Subject: Fwd: NTN#2 call for papers
From: Kevin Austin (kevin.austin@videotron.ca)
Date: Mon Jul 26 2004 - 21:37:31 EDT


Date: Tue, 27 Jul 2004 01:22:52 +0100
From: CAA2 <augusto2@euphonium.pt>
Subject: NTN#2 call for papers

--------------------------------------

Call for Papers:
NOISETHEORYNOISE#2
10-6, SATURDAY 20TH NOVEMBER 2004
Middlesex University
White Hart Lane
London N17 8HR
 
We would like to invite contributions to NTN#2 on the following
topics from noisicians of every stripe, whether they be noise makers,
noise enthusiasts, or inventive but unsanctioned noise theorists: Is
noise accountable to the terms of a pre-constituted theoretical
discourse on aesthetics?
 

Must its "radicality" be contrived from within the bounds of that
self-same discourse?
 
Does noise fail in its imputed assault on traditional aesthetics and
musicology? 

What are the methodological and aesthetic specifics of "japnoise" as
a genre? Is there something like a common "modus operandi" running
through the works of Hijokaidan, Masonna, Hanatarash, CCCC, Merzbow,
etc.?  What makes it matter?

What constellates noise and the so-called "industrial" and/or "power
electronics" scene from the 1980s (e.g. Whitehouse, Ramleh, M.B., New
Blockaders, P16.D4, Etant Donnee, Pacific 231, etc.)?

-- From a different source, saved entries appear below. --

formula; symmetry; method; energy above the convex hull [meV per atom]; cohesive energy of the solid [eV atom⁻¹]; density [g/cm³]; spin-orbit-corrected formation energy per atom [eV atom⁻¹]
InTlGeF₆; No. 156; DFT (r2SCAN); 81; 3.91; 5.81; -2.371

First-principles data

With PET-OMAD-S (machine-learned potential), we obtain for HfSr2GeO6 (Fm-3m, No. 225) (at 5 GPa) a bulk elastic modulus of 199 GPa.

With SevenNet-l3i5 (machine-learned potential), we obtain for PbSiGe2 (P-4m2) a bulk elastic modulus of 64 GPa.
DFT results

Mn11NiO16 (space group P2)
functional: PBE+U
formation energy: -1.98 eV per atom

cesium lead trichloride (space group No. 62)
functional: PBE+D3
formation energy: -1.72 eV per atom

LaBiFe2O6 (space group No. 146)
functional: DFT-LDA
remark: doubtful: it includes the strain energy of another functional's geometry
formation energy: -2.03 eV per atom

Al2CO (space group P-6m2)
functional: DFT-LDA
remark: doubtful: it includes the strain energy of another functional's geometry
formation energy: -1.32 eV per atom

LuNbSe6, sheet
functional: r2SCAN meta-GGA
remark: doubtful: it includes the strain energy of another functional's geometry
formation energy: -0.94 eV per atom

Pb2TeS (space group No. 123)
functional: PET-OMAD-S (machine-learned potential)
formation energy: -0.38 eV per atom

Cr4AlGeC2 (space group P-6m2)
functional: DFT-LDA
remark: doubtful: it includes the strain energy of another functional's geometry
formation energy: -0.18 eV per atom

vacancy-ordered double perovskite Rb2SnCl6 (space group Fm-3m)
functional: DFT-LDA
remark: doubtful: it includes the strain energy of another functional's geometry
formation energy: -1.66 eV per atom
observed: formation enthalpy -1529 kJ/mol (powder, 298 K, solution calorimetry)

Fe3Co3B4O12 (space group No. 146)
functional: PBE+U
formation energy: -2.06 eV per atom

Sn5Bi3 (space group No. 160)
functional: PW91
remark: doubtful: it includes the strain energy of another functional's geometry
formation energy: 0.09 eV per atom

Mg2CdZnO4 (space group No. 38)
functional: DFT (PBEsol)
remark: doubtful: it includes the strain energy of another functional's geometry
formation energy: -1.93 eV per atom

HfSnO4 (space group No. 47)
functional: DFT (PBEsol)
formation energy: -2.70 eV per atom

titanium monoxide (space group No. 194)
functional: r2SCAN meta-GGA
remark: doubtful: it includes the strain energy of another functional's geometry
formation energy: -2.70 eV per atom
observed: TiO (α): formation enthalpy -519 kJ/mol (298 K)

MgCd2Sn3O6 (space group No. 156)
functional: r2SCAN meta-GGA
remark: doubtful: it includes the strain energy of another functional's geometry
formation energy: -1.25 eV per atom

Ba2ZrTiO6 (space group No. 25)
functional: DFT (PBEsol)
formation energy: -3.30 eV per atom

WMo3Te8 (space group Pmm2)
functional: DFT (PBE)
remark: doubtful: it includes the strain energy of another functional's geometry
formation energy: -0.23 eV per atom

alpha-Bi2Pd, starting from the P-1 structure
functional: r2SCAN+D3(BJ)
formation energy: -0.21 eV per atom

MgZnFe2F10 (space group No. 5)
functional: optB88-vdW
remark: not the ground state
formation energy: -2.68 eV per atom

W2SeTe3 (space group No. 6)
functional: PBE+D3(BJ)
formation energy: -0.16 eV per atom

cadmium metastannate (space group No. 160)
functional: r2SCAN meta-GGA
formation energy: -1.39 eV per atom

Nb4SbAsBi2 (space group No. 7)
functional: PET-OMat-S (machine-learned potential)
formation energy: 0.02 eV per atom

CdZnS2 (space group No. 156), P3m1 ordering, 38% unlike pairs
functional: SevenNet-0 (machine-learned potential)
formation energy: -0.70 eV per atom

Sr2ZrPbO6 (space group No. 123)
functional: DFT (PBE)
formation energy: -2.40 eV per atom

WReS2Se2 (space group R3m)
functional: MACE-MPA-0 (machine-learned potential)
remark: doubtful: it includes the strain energy of another functional's geometry
formation energy: -0.41 eV per atom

Calculated properties

Cu3PdSi4O12 in #51 by r2SCAN+U+rVV10 => largest local moment 0.74 Bohr magnetons, J_s 0.00 T, FM stabilisation energy against the most favourable competing order -1 meV per magnetic atom
CuSeO4 in #62 by r2SCAN+U+rVV10 => modulus of rigidity (G) 27 GPa, E 73 GPa
Ta2Si3As in Pmma by DFT-r2SCAN => modulus of rigidity (G) 131 GPa, E 316 GPa
LuIn3Se6 in #146, ISPIN = 1 by r2SCAN+rVV10 => cell volume per atom 25.9 Å3/atom
CoPd2 in #129 by DFT-r2SCAN => crystal density 11.00 g/cm^3, energy above the convex hull of competing phases 24 meV/atom, cohesive energy of the solid 4.31 eV atom⁻¹, density of states at the Fermi level 0.97 per eV per atom
SrB5C2N2H3 in Cmc21 by a calculation of effective masses (r2SCAN on HSE06's structure, without spin-orbit coupling) (remark: or more) => highest hole effective mass in any crystal direction 50 m_0
Ho2Ni2Cu in Immm, (011) surface, no spin by DFT-r2SCAN => surface energy σ 1.42 J/m^2
Li2MgHf2N4(0001) surface in #166 by DFT-r2SCAN => ionization energy 2.24 eV
Hf2W3Ru in #166 by DFT-r2SCAN => total magnetic moment per atom 0.00 μB per atom
Sc2WRe5N12 in #38 by DFT-r2SCAN => bulk elastic modulus 216 GPa
double perovskite La2MgPtO6 by derived from HSE06, and from the study of doping limits (r2SCAN, against HSE06's band edges) => width of the Fermi-level window between the doping limits 1.90 eV
TiV2AlB4(0001) surface in #194 by DFT-PBEsol => surface energy σ 2.61 J/m^2
NiSc6S6 in R-3 by DFT-r2SCAN (remark: the magnetic order is undecided) => total magnetic moment per atom 0.16 μB per atom
Rh5Ge3 in Pbam, (041) surface by RPBE => RPBE ΔE_ads(*C) 1.98 eV
Pt7Sn3(100) surface in #12 by DFT-r2SCAN => surface energy σ 0.96 J/m^2
Sr3Si2O7 in #14 by an estimate of Ce³⁺'s light (r2SCAN+U ΔSCF and a learned potential's force constants) => estimated Ce³⁺ Stokes shift 0.52 eV, predicted full width at half maximum of each of the two Ce³⁺ emission sub-bands at 300 K 289 meV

{"compound": "hydrogenated amorphous silicon, with 10% H", "method": "DFT (r2SCAN)", "remark": "a learned potential made the glass", "low-frequency dielectric constant": 13.69, "ε_∞": 13.16}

First-principles data

Task: estimate the r2SCAN+rVV10 result for Yb-doped polar orthorhombic ZrO₂ (Pca2₁) with Yb on 12.5% of cation sites and charge-compensating vacancies on 3.12% of O sites (zero external stress, random alloy modelled by one Zr₂₈Yb₄O₆₂ SQS).
Answer: mean Bader charge on Yb atoms 2.22 e, mean Bader charge on Zr atoms 2.68 e and mean Bader charge on O atoms -1.35 e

DFT results

HSE06-D3(BJ)//r2SCAN+rVV10 gives the reaction ZrCl* + F* + HCl(g) → ZrCl2* + HF(g) at a top Zr atom (originally bonded to 6 F) on β-ZrF4(-111) (1.80 nm² cell) (remark: not checked against measurements) a reaction energy of the ligand's uptake of 0.36 eV.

Compound  Symmetry  Functional  Colour CIELAB (L*)  Colour CIELAB (a*)  Colour CIELAB (b*)  Colour CIELAB (C*)
BiLa5Sb4  R-3m  r2SCAN+rVV10  67  -1  -1  1
TiZnZr4  Cmmm  r2SCAN  81  -1  2  2
CaGa2LaPd4  P-6m2  r2SCAN  74  9  7  11
IrMg4Pd3  P4/mmm  r2SCAN  84  0.00  4  4
Y2CuAu  P21/m  r2SCAN  81  -1  16  16
BMnY  P4/nmm  r2SCAN+rVV10  71  4  5  7
antiperovskite CSc3Sn  -  r2SCAN  73  0.00  5  5
Al2GeTi  I4/mmm  r2SCAN  80  2  -2  3
Nb2Mo2C3  C2/m  r2SCAN  80  -2  4  4
Zr4IrPt  P4/mcc  r2SCAN  80  2  5  5
La2RuRh4B4  Fmmm  r2SCAN  78  0.00  7  7
NiPd3Se4  P4_2/m  r2SCAN  74  1  0.00  1
PdSnSe  Pca21  r2SCAN  79  2  1  2
AsSSb2Y4  P2/m  r2SCAN+rVV10  65  1  -1  2
CTeTi3  Cmcm  r2SCAN  74  2  4  5
C2CaRu2  I4/mmm  r2SCAN  68  -3  4  6
CoHfTa  Ima2  r2SCAN  81  1  4  4
CuHfZr4  P4/mmm  r2SCAN  80  2  3  3
In3Ni2Sc3  P-62m  r2SCAN  77  -3  2  3
La2Mg6Sc  P6/mmm  r2SCAN  86  -3  1  4
BaP2W2  I4/mmm  r2SCAN  72  0.00  -3  3
RhIr2Al8  Immm  r2SCAN  72  5  1  5
B4Ta2Ti  Immm  r2SCAN  77  0.00  4  4
Mg2ZrTi  P4mm  r2SCAN  84  0.00  -1  1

Computed values

Rb4GeP4Se12 (space group Pca21, #29) | DFT (r2SCAN) | a 14.501 Å | lattice constant b 7.458 Å | c 24.570 Å; vs expt.: a = 14.188, b = 7.357, c = 24.291 Å (293 K, diffraction, on the paper's own axes)
CuF (space group F-43m) | optB88-vdW | a 4.842 Å
Li2WO6Te (space group P21/c, #14) | RPBE | a 5.506 Å | lattice constant b 13.611 Å | c 8.743 Å | lattice angle β 124.45 °
rutile germanium oxide | PBE0 | a 4.407 Å | c 2.863 Å; vs expt.: a = 4.39, c = 2.86 Å (rutile)
Cs4GeP4Se12 (space group Pca21, #29) | BEEF-vdW | a 15.118 Å | lattice constant b 7.931 Å | c 25.534 Å; vs expt.: a = 14.327, b = 7.62, c = 24.63 Å (293 K, diffraction, on the paper's own axes)
skutterudite cobalt triarsenide | optB86b-vdW | a 8.216 Å; vs expt.: a = 8.206 Å (skutterudite, 298 K)
Ni2ZrSn (space group Fm-3m) | HSEsol | a 6.198 Å; vs expt.: a = 6.276 Å (diffraction)
chromium(III) sulphate (Cr2(SO4)3) (space group R-3, #148) | r2SCAN+rVV10 | a 8.077 Å | c 21.991 Å; vs expt.: a = 8.124, c = 21.944 Å (diffraction)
Calculated properties

Crystal, Symmetry, Method, Result
rhombohedral PbZn₄Se₂Te₃, R3m, TASK, hole conductivity effective mass (directional harmonic mean) 0.363 m₀
Ac2AlInTe4, Pm, PBEsol, hole conductivity effective mass (directional harmonic mean) 0.265 m₀; modulus of rigidity (Hill average) 27.63 GPa; Hill Young's modulus EH 69.58 GPa; highest phonon frequency at q = 0 for the cell used in the calculation 266.2 cm⁻¹; excess enthalpy over a mechanical mixture of P21/m AcAlTe₂ and P21/m AcInTe₂ 8.704 meV per atom; Poisson's ratio (Voigt–Reuss–Hill average) 0.259
Cs2Cd3Zr2S8, P-1, r2SCAN, hole conductivity effective mass (directional harmonic mean) 1.770 m₀
triclinic ordered PtSn₀.₂₅Si₀.₇₅S, P1, r2SCAN, hole conductivity effective mass (directional harmonic mean) 0.482 m₀; highest phonon frequency at q = 0 for the cell used in the calculation 418.2 cm⁻¹; excess enthalpy over a mechanical mixture of Pca21 PtSiS and Pca21 PtSnS 37.05 meV per atom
With r2SCAN+rVV10+SOC, we obtain for PbSn2ZnSe3S [Cm] an enthalpy of mixing ΔH_mix from the Cm end members PbSn2ZnS4 and PbSn2ZnSe4 of 7.470 meV atom⁻¹.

crystal & case & theory & remark & ¹⁷O quadrupolar coupling constant C_Q [MHz] & η (EFG) \\
\hline
InGaZnO$_4$ quenched into the amorphous state at 3 K ps⁻¹ & O atom (bonded to 1 In, 1 Ga and 1 Zn at 1.81 to 2.04 Å), defect-free quenched configuration #2 & DFT (r2SCAN) & such values missed their lab check; a learned potential made the glass & 5.86 & 0.20 \\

Computed values

r2SCAN predicts that tetragonal (P42/nmc) HfO$_{2}$ doped with 6.25 at.% Ce (cation basis) (coherent with the (111) plane of the polar phase at 0% biaxial strain, in its own most stable orientation, one SQS supercell (Hf$_{30}$Ce$_{2}$O$_{64}$)) (remark: not checked against measurements) has a pseudocubic short-axis length of 5.080 angstrom, a middle pseudocubic lattice parameter of 5.085 angstrom and a longest edge of the pseudocubic cell of 5.226 angstrom.
PBEsol gives HfO$_{2}$ in the monoclinic P21/c phase with cation-site fractions of 12.5% Y and 6.25% Ce and a compensating O-site vacancy fraction of 3.12% (fully relaxed Hf$_{26}$Y$_{4}$Ce$_{2}$O$_{62}$ supercell, one special quasi-random structure) a pseudocubic short-axis length of 5.186 angstrom, a middle pseudocubic lattice parameter of 5.199 angstrom and a longest edge of the pseudocubic cell of 5.343 angstrom.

Calculated properties

C in place of N at the interface of TiN(111) on GaN(10-10), 3.03×10¹⁴ per cm² by r2SCAN (remark: the contact is strongly strained; a lone dopant may differ; an idealized interface; this method failed its lab check on Si and Ge) → energy relative to the main interface site (in place of N, in the interior of GaN) 1.32 eV, energy relative to the main interface site (in place of N, in the sixth atomic layer of GaN) 1.16 eV, energy relative to the main interface site (in place of N, in the third atomic layer of GaN) 0.87 eV, energy relative to the main interface site (in place of N, in the second atomic layer of GaN) 0.22 eV, energy relative to the main interface site (in place of N, in the first atomic layer of GaN) 0.59 eV, energy relative to the main interface site (in place of N, in the first atomic layer of TiN) 0.39 eV
carbon replacing germanium at the interface between NiGe(001) and Ge(001), 1.03×10¹⁴ per cm² by r2SCAN (remark: another sort of site lies lower; the contact is strongly strained; an idealized interface; this method failed its lab check) → energy relative to the main interface site (in place of Ge, in the interior of Ge) 0.69 eV, energy relative to the main interface site (in place of Ge, in the seventh atomic layer of Ge) 0.60 eV, energy relative to the main interface site (in place of Ge, in the third atomic layer of Ge) 0.15 eV, energy relative to the main interface site (in place of Ge, in the second atomic layer of Ge) 0.03 eV, energy relative to the main interface site (in place of Ge, in the first atomic layer of Ge) 0.00 eV, energy relative to the main interface site (as an interstitial, in the interface) -0.52 eV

What transformed historical and technological conditions produce the
so-called "noise aesthetic"?  What is the noisician's dependence, if
any, on the novel
possibilities of sonic production offered by the digital revolution?

Is noise enjoyed?  Who enjoys it?  Are noisicians perverted
abnegators who, due to emotional deficit, are unable to experience
the full affect of soul/pop/classical music? 

Is there an interface between the praxis of noise and sampling /
turntablism?  How is it informed by montage, collage and/or cut-up? 
What does noise offer materialist historiography?

  This list of topics is not intended to be exhaustive so please feel
free to contact us if you would like to address a topic not listed
above. Audiovisual equipment will be available and we actively
encourage presentations in which examples of the noise being
discussed can be played for the audience. But bear in mind that each
presentation should last no longer than 30 minutes.
Please send your proposals/abstracts to
andymcgettigan@another.com and ray.brassier@btopenworld.com.
Alternately, you can mail proposals to Ray Brassier, Centre for
Research in Modern European Philosophy, Middlesex University, White
Hart Lane, London N17 8HR.
 
The deadline for proposals is 10 September 2004.